Police arrested 109 people in relation to the attack, including Maulvi Mohammad Sharif, and suspended 92 police officials, including the superintendent of police and deputy superintendent of police who were on duty at the time.
"There were 92 police officials at the spot, but they showed cowardice and negligence," admitted Sanaullah Abbasi, the local police inspector general.
There were no Hindus at the temple at the time - they travel to the site for religious purposes but none live at the site - and no-one was injured or killed.
Why is there a dispute?
Located in Teri village on a desert patch featuring dry hills, the temple was built in 1919, long before the British partition of India pushed many Hindus south to India and many Muslims north into newly-created Pakistan.

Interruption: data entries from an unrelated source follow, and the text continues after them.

## HfNi₂GaAs (#107)
MACE-MPA-0 (machine-learned potential) results
Hill-averaged shear modulus GH: 39.58 GPa
Young's modulus (Voigt–Reuss–Hill average): 109.2 GPa
C11: 173.3 GPa
C12: 134.5 GPa
C13: 135.5 GPa
C33: 214.8 GPa

## ordered MgH₂Mo₀.₅W₀.₅O₅ (#1)
MACE-MPA-0 (machine-learned potential) results
Hill-averaged shear modulus GH: 27.17 GPa
Young's modulus (Voigt–Reuss–Hill average): 69.62 GPa
largest normal-mode wavenumber at the simulation cell's Brillouin-zone center: 3544 1/cm
mixing energy relative to MgH₂MoO₅ and MgH₂WO₅ in the P1̄ structure: -0.918 meV/atom
Hill-averaged Poisson ratio: 0.281
aggregate compressional wave velocity VP: 4.964 km/s

## CuAu-ordered Ga2AsP (P-4m2)
GFN1-xTB (tight binding) results
Hill-averaged shear modulus GH: 32.38 GPa
Young's modulus (Voigt–Reuss–Hill average): 82.89 GPa
mixing energy relative to GaAs and GaP in the F4̄3m structure: -20.54 meV/atom
Hill-averaged Poisson ratio: 0.280
aggregate compressional wave velocity VP: 4.911 km/s
vt (polycrystal): 2.714 km/s

## ordered Ga₀.₄Al₀.₆As₀.₄Sb₀.₆ (#8)
PET-OMAD-S (machine-learned potential) results
Hill-averaged shear modulus GH: 30.32 GPa
Young's modulus (Voigt–Reuss–Hill average): 76.64 GPa

## zincblende AlN
MACE-MPA-0 (machine-learned potential) results
Hill-averaged shear modulus GH: 116.0 GPa
Young's modulus (Voigt–Reuss–Hill average): 293.1 GPa
C11: 298.6 GPa
C12: 160.4 GPa
C44: 164.2 GPa
Hill-averaged Poisson ratio: 0.263
experimental value: AlN (P63mc): shear modulus = 128 GPa (isotropic average), Poisson's ratio = 0.25 (ceramic, 298 K); AlN (hexagonal, P63mc): Young's modulus = 345 GPa

## Mg2Zn2SnSiO8 (Imm2)
MACE-MPA-0 (machine-learned potential) results
Hill-averaged shear modulus GH: 57.59 GPa
Young's modulus (Voigt–Reuss–Hill average): 153.7 GPa
largest normal-mode wavenumber at the simulation cell's Brillouin-zone center: 727.8 1/cm
mixing energy relative to MgZnSiO₄ and MgZnSnO₄ in the Imma structure: 19.78 meV/atom
Hill-averaged Poisson ratio: 0.335
aggregate compressional wave velocity VP: 6.879 km/s

## rock-salt PbSe (Fm-3m)
GGA-PBEsol results
Hill-averaged shear modulus GH: 29.47 GPa
Young's modulus (Voigt–Reuss–Hill average): 74.77 GPa
C11: 135.5 GPa
C12: 12.99 GPa
C44: 17.19 GPa
Hill-averaged Poisson ratio: 0.268
experimental value: shear modulus = 25.3 GPa (300 K, from measured sound speeds, ultrasonic pulse-echo), Young's modulus = 66.9 GPa (clausthalite), C11 = 117.8 GPa (cubic, single crystal, 298 K), C12 = 19 GPa (cubic), C44 = 15.9 GPa (rock salt, 298 K), Poisson's ratio = 0.29 (rock salt, ultrasonic sound velocity)

## Li₃Cl₂Br (#139)
LDA results
Hill-averaged shear modulus GH: 25.91 GPa
Young's modulus (Voigt–Reuss–Hill average): 62.74 GPa
C11: 69.96 GPa
C12: 21.03 GPa
C13: 17.09 GPa
C33: 75.34 GPa

## ordered InP₀.₂As₀.₈ (#119)
PET-MAD-S 1.6 (machine-learned potential) results
Hill-averaged shear modulus GH: 24.82 GPa
Young's modulus (Voigt–Reuss–Hill average): 65.05 GPa
C11: 96.55 GPa
C12: 27.88 GPa
C13: 46.96 GPa
C33: 78.47 GPa

## CuAg2TeS3Cl (Cm)
PET-OMat-S+D3(BJ) (machine-learned potential) results
Hill-averaged shear modulus GH: 9.91 GPa
Young's modulus (Voigt–Reuss–Hill average): 27.73 GPa
largest normal-mode wavenumber at the simulation cell's Brillouin-zone center: 353.6 1/cm
mixing energy relative to Cu₃TeS₃Cl and Ag₃TeS₃Cl in the R3m structure: -5.049 meV/atom
Hill-averaged Poisson ratio: 0.399
aggregate compressional wave velocity VP: 3.438 km/s

## ordered ZnSn₀.₂₅Ge₀.₂₅Si₀.₅N₂ (#1)
PET-MAD-S 1.6 (machine-learned potential) results
Hill-averaged shear modulus GH: 100.8 GPa
Young's modulus (Voigt–Reuss–Hill average): 254.9 GPa
largest normal-mode wavenumber at the simulation cell's Brillouin-zone center: 852.2 1/cm
mixing energy relative to Zn₂GeSiN₄ and Zn₂SnSiN₄ in the Pc structure: 1.484 meV/atom

## CdHgZn3S5 (R3m)
Stillinger-Weber (force field) results
Hill-averaged shear modulus GH: 31.39 GPa
Young's modulus (Voigt–Reuss–Hill average): 83.68 GPa
C11: 134.3 GPa
C12: 61.38 GPa
C13: 57.89 GPa
C33: 129.4 GPa

## GeSSe (#9)
PET-OMat-S (machine-learned potential) results
Hill-averaged shear modulus GH: 11.57 GPa
Young's modulus (Voigt–Reuss–Hill average): 27.86 GPa

## Nb₂Cr₂CN (#11)
MACE-MPA-0 (machine-learned potential) results
Hill-averaged shear modulus GH: 139.3 GPa
Young's modulus (Voigt–Reuss–Hill average): 361.8 GPa
Hill-averaged Poisson ratio: 0.299
aggregate compressional wave velocity VP: 8.004 km/s
vt (polycrystal): 4.287 km/s
θD from elastic constants: 630.9 K

## ordered Zr₀.₇₅Ti₀.₂₅Re₂ (#156)
PET-OMat-S (machine-learned potential) results
Hill-averaged shear modulus GH: 62.22 GPa
Young's modulus (Voigt–Reuss–Hill average): 172.3 GPa
largest normal-mode wavenumber at the simulation cell's Brillouin-zone center: 249.7 1/cm
mixing energy relative to ZrRe₂ and TiRe₂ in the P63/mmc structure: 3.503 meV/atom
Hill-averaged Poisson ratio: 0.385
aggregate compressional wave velocity VP: 4.785 km/s

## ordered In₀.₄Ga₀.₂Al₀.₄P (#160)
PET-MAD-S 1.6 (machine-learned potential) results
Hill-averaged shear modulus GH: 38.95 GPa
Young's modulus (Voigt–Reuss–Hill average): 99.16 GPa
C11: 131.0 GPa
C12: 46.40 GPa
C13: 38.31 GPa
C33: 146.8 GPa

The site was the last resting place of Sri Param Hansji Maharaj, a Hindu saint who has a large following in Pakistan, India and elsewhere in the world.
Waseem Khatak, a researcher, teacher and journalist from the village, said the area had a large Hindu population which was mainly involved in trade, business and money-lending, and Hindus and Muslims lived side by side in a collective culture.
Sri Param Hansji Maharaj "knew the Quran by heart", Mr Khatak said, "and would offer spiritual guidance to his Muslim followers by quoting from the book".
Hindus made pilgrimages to the site from all over, but when the British instigated partition in 1947 the entire Hindu population of Teri village left, abandoning their properties.
The government set up a trust to take over and manage the properties they had left behind and occasional pilgrimages continued. The property of the shrine was left in the care of a disciple of the saint, who converted to Islam and became the caretaker. But after the caretaker's death in the 1960s, his sons sold the place to two local Muslim families. Access to the tomb became an arduous task - pilgrims had to pass through the privacy of two family homes to perform their rituals.
In the mid-1990s, the community bought one of the houses for easy access to the tomb. But the purchase happened at a time when local Muslim clerics enjoyed considerable influence with the Pakistani establishment. In 1996, soon after the news about the house deal was broken to the clergy, Maulvi Mohammad Sharif declared the Hindu community "agents of the US and India" and led a mob to destroy the temple.
The destruction sparked a series of court cases that continued until 2015, when the Supreme Court finally ordered the restoration of the shrine, though on a much smaller piece of land inside one of the two houses.
Even then, the local government continued to delay funds for reconstruction. Frustrated, the Pakistan Hindu Council (PHC) rebuilt the shrine and widened and paved the street leading to it, paying from its own coffers.
What happens next?
As well as ordering the reconstruction of the temple, the Supreme Court has asked the local authorities to take tougher action against the police officials who were on duty during the attack.
One of the suspended policemen - who requested anonymity - told the BBC that the local police had intelligence reports before the attack that trouble was likely, but no-one thought it was worthwhile to counter the clergy.
"Given the developments in the region, the clerics are still relevant to our state policy," he said. "If we cross their path, we may risk our jobs. So unless there are very clear instructions from above, we don't do that. And this allows the more ambitious among them to take advantage."
Members of the Hindu community say that restoration of a temple alone will not restore harmony. That would begin with changes to the education curriculum, which they say promotes apathy, even callousness towards non-Muslims.
"It is the failure of the system that a purely local dispute which could easily have been resolved in the light of the law and the constitution spiralled into a national and then an international issue," said Haroon Sarab Diyal, a Hindu community leader based in Peshawar.
Just a week before the attack on the temple in December, a meeting of Pakistan's Commission for Minority Rights concluded that a "visible improvement in the treatment of minorities" was needed in Pakistan. In a report issued after the attack, the commission concluded that there was still a way to go.